Vendors ask for a $1 donation for each copy sold, returning 25 cents to the paper to help pay contributors, who get $20 per published submission. Beyond that, the often-homeless writers and artists are proud to see their names in print. They sometimes mail copies to family members to celebrate.
That opportunity likely wouldn’t exist if not for Sweets. “He’s the genius behind it,” said Loring Henderson, the longtime executive director of the Lawrence Community Shelter who is retiring at the end of next month. “He’s absolutely dedicated to getting every issue out.” Henderson sometimes has to calm Sweets down when the editor stresses over delays in receiving submissions or getting the paper printed.

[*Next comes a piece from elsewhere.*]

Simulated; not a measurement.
{"formula": "LaOS", "space_group": "Cmce", "property": "band gap", "method": {"name": "HSE06, without phonons or spin–orbit coupling, but for the values that name the coupling", "program": "dft", "known_error": "In our tests on 150 semiconductors to which it gave 1 to 4 eV, HSE06 missed the measured gap by 0.3 eV on average, and was up to about 1 eV too narrow in ionic ones."}, "notes": ["HSE06's band edges were sought on its k-mesh, at points where the ground state's bands lie at or near their edges, and where its own levels pointed to a narrower gap. So a place that symmetry doesn't fix is usually taken from those bands, and is only rough.", "Coordinates of k are in the reciprocal axes of the conventional cell."], "values": {"band_gap_eV": 2.5, "gap_type": "indirect", "valence_top_at": "zone-boundary point k = (1, 0, 0)", "conduction_bottom_at": "near k = (1, 0.25, 0.26)", "least_direct_gap_eV": 3.07, "least_direct_gap_at": "near k = (1, 0.19, 0.19)", "band_gap_with_spin_orbit_eV": 2.5}, "measured": ["The measured optical gap is 2.56 eV, the onset of absorption within the sulphur pairs, at an unstated temperature, by diffuse reflectance, on a powder, taken here to be of the form with space group Cmce (Sasaki et al., Nature Communications, 2021).", "A measured optical gap includes the effect of vibrations, which usually narrow it, by as much as 1 eV in the widest gaps. The exciton's binding lowers it too, and only some calculations include that. It can lie above a calculated one where the gap is indirect or forbidden, or where it is read from a Tauc plot, which depends on the kind of transition that is assumed.", "Measured: band gap 2.56 eV (powder, diffuse reflectance)."], "structure": {"cell": {"a": 13.27, "b": 5.95, "c": 5.945}, "sites": [["La", "8d", 0.1612, 0, 0], ["O", "8e", 0.25, 0.2442, 0.25], ["S", "8f", 0, 0.1247, 0.625]], "relaxed_in": "r²SCAN", "starting_structure": "a calculated one from the Materials Project"}, "ground_state": {"method": "r²SCAN", "program": "dft", "energy_above_hull_meV_per_atom": 0, "band_gap_eV": 1.83, "magnetic_order": "none"}, "notes_on_the_results": {"notes": ["Spin–orbit coupling doesn't change the gap in r²SCAN on this structure, and so is taken not to change HSE06's.", "The remaining notes are on the crystal's structure and ground state.", "The crystal's relaxation began in space group Pbcm with 24 atoms in the primitive cell, and ended within 0.03 Å of the higher symmetry of space group Cmce."]}, "run_times": {"this_property": ["HSE06 single point with band energies (12 atoms, 36 k-points, bands at 2 k-points): 16 s on 16 vCPUs (AMD EPYC).", "r²SCAN+SOC single point with band energies (12 atoms, 36 k-points, with a search for the band edges over many further k-points): 21 s on 16 vCPUs (AMD EPYC).", "Together these used 9.9 vCPU-minutes.", "Of these, the runs added for a study of the band edges with spin–orbit coupling (methods run: r²SCAN+SOC) used 5.6 vCPU-minutes.", "A calculation may also rest on runs that weren't added for it."]}}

“It’s a labor of love,” Sweets said of editing and laying out the paper every three months. He does it, he says, to continue to show that the homeless are “people like any other people. We have to respect them.”
Cary Strong hands out the newspapers to vendors from his business, Aimee’s Cafe and Coffeehouse, 1025 Massachusetts St. He said he was once confronted by an irate customer who wondered how the much the newspaper was actually helping the people who sold it. “Whether that $1 went to a guy it helped or that $1 went to a guy who ended up gambling or drinking with it,” Strong said, “it still educated the person who bought it.”

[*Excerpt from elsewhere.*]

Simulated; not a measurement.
{"formula": "TlPF6", "space_group": "R-3m", "property": "band gap", "method": {"name": "HSE06, without phonons or spin–orbit coupling, but for the values that name the coupling", "program": "dft", "known_error": "In our tests on ten halides of Tl or Pb, HSE06 without spin–orbit coupling missed the measured gap by 0.3 eV on average, either way."}, "notes": ["The change that spin–orbit coupling makes to the gap is from HSE06 made self-consistent with it.", "In our tests on five halides of Tl or Pb, HSE06's gap with the coupling was 0.4 to 1.0 eV narrower than the measured one.", "Coordinates of k are in the reciprocal axes of the conventional cell."], "structure": {"cell": {"a": 5.356, "c": 14.43}, "sites": [["Tl", "3a", 0, 0, 0], ["P", "3b", 0, 0, 0.5], ["F", "18h", 0.1425, 0.8575, 0.4353]], "relaxed_in": "r²SCAN", "starting_structure": "a calculated one from the Materials Project"}, "values": {"band_gap_eV": 7.16, "gap_type": "indirect", "valence_top_at": "zone-boundary point k = (0.5, 0, 0.5)", "conduction_bottom_at": "zone-boundary point k = (0, 0, 1.5)", "least_direct_gap_eV": 7.52, "least_direct_gap_at": "zone-boundary point k = (0, 0, 1.5)", "band_gap_with_spin_orbit_eV": 6.83, "least_direct_gap_with_spin_orbit_eV": 7.14}, "ground_state": {"method": "r²SCAN", "program": "dft", "energy_above_hull_meV_per_atom": 0, "band_gap_eV": 6.4, "band_gap_with_spin_orbit_eV": 6.03, "magnetic_order": "none"}, "run_times": {"this_property": ["HSE06 single point with band energies, 2 runs (8 atoms, bands at 2 k-points): 4 s (3×3×3 k-mesh) and 8 s (50 k-points) on 16 vCPUs.", "HSE06+SOC single point with band energies (8 atoms, 3×3×3 k-mesh, bands at 2 k-points): 16 s on 16 vCPUs (AMD EPYC).", "Together these used 7.5 vCPU-minutes."]}}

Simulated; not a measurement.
{"formula": "V2CAs", "space_group": "P6_3/mmc", "property": "relaxed structure and ground state", "method": {"name": "BEEF-vdW", "program": "VASP 6.6.1", "in_general": "The crystal is relaxed with density functional theory in VASP, a plane-wave PAW code, using BEEF-vdW, a nonlocal van der Waals functional that was trained on molecules, solids and surfaces, with spin. DFT starts from a learned potential's guess (PET-MAD or PET-OMat) where that lies near the starting structure, and from the starting structure too where the guess goes far. A few collinear magnetic orders are tried wherever a moment survives, and the relaxation keeps the starting symmetry unless such an order lowers it. All this is at 0 K, for perfectly ordered crystals, without zero-point energy, spin–orbit coupling or a Hubbard U. VASP gives the energies, forces and stresses, and our own optimiser moves the atoms and the cell, with the stress corrected for the finite cutoff."}, "structure": {"cell": {"a": 3.112, "c": 11.399}, "sites": [["V", "4f", "1/3", "2/3", 0.5911], ["C", "2a", 0, 0, 0], ["As", "2c", "1/3", "2/3", 0.25]], "relaxed_in": "BEEF-vdW", "starting_structure": "a calculated one from the Materials Project", "before_relaxation": {"space_group": "P6_3/mmc", "cell": {"a": 3.114, "c": 11.252}, "sites": [["V", "4f", "1/3", "2/3", 0.5919], ["C", "2a", 0, 0, 0], ["As", "2c", "1/3", "2/3", 0.25]]}}, "values": {"volume_Å3_per_atom": 11.95, "density_g_per_cm3": 6.56, "formation_energy_eV_per_atom": -0.488, "band_gap_eV": 0.0, "magnetic_order": "none"}, "notes_on_the_results": {"notes": ["Relaxed V₂CAs: space group P6_3/mmc, 8 atoms in the primitive cell, 11.95 Å³ per atom, 6.56 g/cm³", "Neighbours: V has 3 C at 2.08 Å, 3 As at 2.55 Å and 9 V (3 at 2.75 and 6 at 3.11 Å) [VC₃As₃ octahedron, angles 75 to 97°]. C has 6 V at 2.08 Å. As has 6 V at 2.55 Å.", "Formation energy: −0.488 eV per atom, from bcc V (space group Im-3m), graphite (space group P6_3/mmc) and grey As (space group R-3m).", "Magnetism: no moments. No lower state came from starting with parallel or opposed spins.", "Band gap (BEEF-vdW): none, so it is a metal. The density of states at the Fermi level, averaged over about 0.1 eV, is 0.71 per eV per atom."]}, "run_times": {"this_calculation": ["VASP, BEEF-vdW single point, 7 runs (8 atoms): from 37 s (72 k-points, spin-polarised, light settings) to 86 s (300 k-points, spin-polarised, light settings) on 16 vCPUs, summing to 8.6 min.", "VASP, BEEF-vdW single point, 2 runs (16 atoms, 150 k-points, spin-polarised, light settings): 5.3 to 6.2 min each on 32 vCPUs (AMD EPYC).", "The learned potential PET-OMat, finite-difference Hessian to precondition DFT's relaxation (8 atoms): 11 s on 4 vCPUs (Intel Xeon).", "VASP, BEEF-vdW relaxation (8 atoms, 300 k-points, 3 steps): 1.9 min on 16 vCPUs (AMD EPYC).", "VASP, BEEF-vdW single point with band energies (8 atoms, 676 k-points, bands at 123 k-points): 1.8 min on 16 vCPUs (Intel Xeon).", "Together these used 9.5 vCPU-hours."]}}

Of Sweets, Strong said: “He’s really the hero here. He’s the one who’s stuck with it throughout the roller coaster that it’s been. It’s hard to find a replacement for Loring, and it’s going to be just as hard to find a replacement for him.”
Lawanna Crow, who stays at the homeless shelter and has been selling the paper for more than a year, said that even though people on the streets of Lawrence can be mean to her at times, she still enjoys the experience. Regardless of how passersby treat her, she says, she never stops smiling.
“Some people . say, ’Get a real job,’ and I say, ’I got one - now may I interest you in a Change of Heart?’” she wrote in the paper’s latest issue. “And then they laugh and buy one.”